### PROMPT
In one or two sentences, explain what makes the range "VERY sensitive to extreme values", according to the notes on measures of variation.

PASSAGE FOR REVIEW Block Start

Unit 1 Describing Data

2.4 Measures of Variation

Range, Variance, Standard Deviation

In this course you will encounter 2 different uses of the Greek letter sigma.

Upper case sigma \( \begin{equation} \sum=\end{equation}\) sum

Lower case sigma \(\begin{equation} \sigma= \end{equation}\) standard deviation

Range:
Difference between the minimum and maximum values in the data x max - x min

VERY sensitive to extreme values. Can increase dramatically with the inclusion of one or more outliers.

Standard Deviation:
A measure of variation of all values from the mean.

sample standard deviation is a statistic

\( \begin{equation} s=\sqrt{\frac{\sum(x-\bar{x})^{2}}{(n-1)}} \end{equation}\)

\(\begin{equation} s=\sqrt{\frac{\left(n \sum x^{2}-\left(\sum x\right)^{2}\right)}{n(n-1)}} \end{equation}\)

population standard deviation is a parameter

\(\begin{equation} \sigma=\sqrt{\frac{\sum(x-\mu)^{2}}{N}} \end{equation}\)

Variance:
A measure of the variation equal to the square of the standard deviation.

The sample variance, \(s^2\), is an unbiased estimator of the population variance, \(\sigma^2\).

Range Rule Of Thumb:

  minimum usual value = \(\begin{equation} \mu-2 \sigma \end{equation}\)

PASSAGE FOR REVIEW Block End
DATA FOR REVIEW Block Start

| 84.62 | A | 85.44 | 83.80 | 3.99 ± 0.10 | 0.81 | Eu 40%, Yb 36%, Sm 24% |
| 85.39 | A | 86.40 | 84.36 | 4.97 ± 0.20 | 0.99 | Yb 35%, Eu 35%, Sm 30% |
| 85.79 | A | 86.87 | 84.68 | 5.36 ± 0.21 | 1.07 | Yb 42%, Eu 38%, Sm 20% |
| 86.11 | A | 87.13 | 85.10 | 4.97 ± 0.13 | 0.98 | Eu 35%, Yb 34%, Sm 30% |
| 86.65 | A | 87.55 | 85.79 | 4.28 ± 0.02 | 0.84 | Sm 38%, Eu 36%, Yb 26% |
| 86.86 | A | 87.91 | 85.80 | 5.15 ± 0.15 | 1.01 | Eu 45%, Sm 34%, Yb 21% |
| 87.35 | A | 88.40 | 86.29 | 5.16 ± 0.19 | 1.01 | Eu 40%, Sm 30%, Yb 30% |
| 88.22 | A | 89.17 | 87.30 | 4.56 ± 0.05 | 0.88 | Eu 43%, Sm 32%, Yb 26% |
| 88.39 | A | 89.33 | 87.48 | 4.52 ± 0.09 | 0.87 | Eu 40%, Yb 31%, Sm 30% |
| 88.67 | A | 89.68 | 87.66 | 4.93 ± 0.13 | 0.95 | Eu 41%, Sm 32%, Yb 26% |
| 89.22 | A | 90.21 | 88.19 | 4.93 ± 0.24 | 0.94 | Eu 41%, Sm 35%, Yb 24% |
| 90.28 | A | 91.17 | 89.40 | 4.34 ± 0.07 | 0.82 | Sm 58%, Eu 27% |
| 90.59 | A | 91.48 | 89.72 | 4.30 ± 0.07 | 0.81 | Sm 55%, Eu 31% |
| 91.14 | A | 92.11 | 90.23 | 4.61 ± 0.01 | 0.86 | Sm 47%, Eu 44% |

The slope with pressure (top) and the Grüneisen parameter (bottom) of each mode at Γ of ordering F3-333 (P1). An error bar is half the difference between the slopes from squeezing and from stretching.

The error bars are numerical, and rounded up. They leave out the functional's own error, which is usually the larger, and all effects of temperature.

```
Our DFT code, r²SCAN+rVV10+U with spin, the stress and forces of a strained cell: 54 atoms (P1 at rest), 4×4×3 k-points, 500 eV, 8.1 min (median of 12 runs) on one NVIDIA H100 GPU
Our DFT code, r²SCAN+rVV10+U with spin, the forces in the squeezed cell: 54 atoms (P1 at rest), 3×3×3 k-points, 500 eV, 4.3 min (median of 325 runs) on one NVIDIA H100 GPU
Our DFT code, r²SCAN+rVV10+U with spin, the forces in the stretched cell: 54 atoms (P1 at rest), 3×3×3 k-points, 500 eV, 4.5 min (median of 325 runs) on one NVIDIA H100 GPU
```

DATA FOR REVIEW Block End

### YOUR SOLUTION
The range, which is the difference between the minimum and maximum values in the data, can increase dramatically when one or more outliers are included.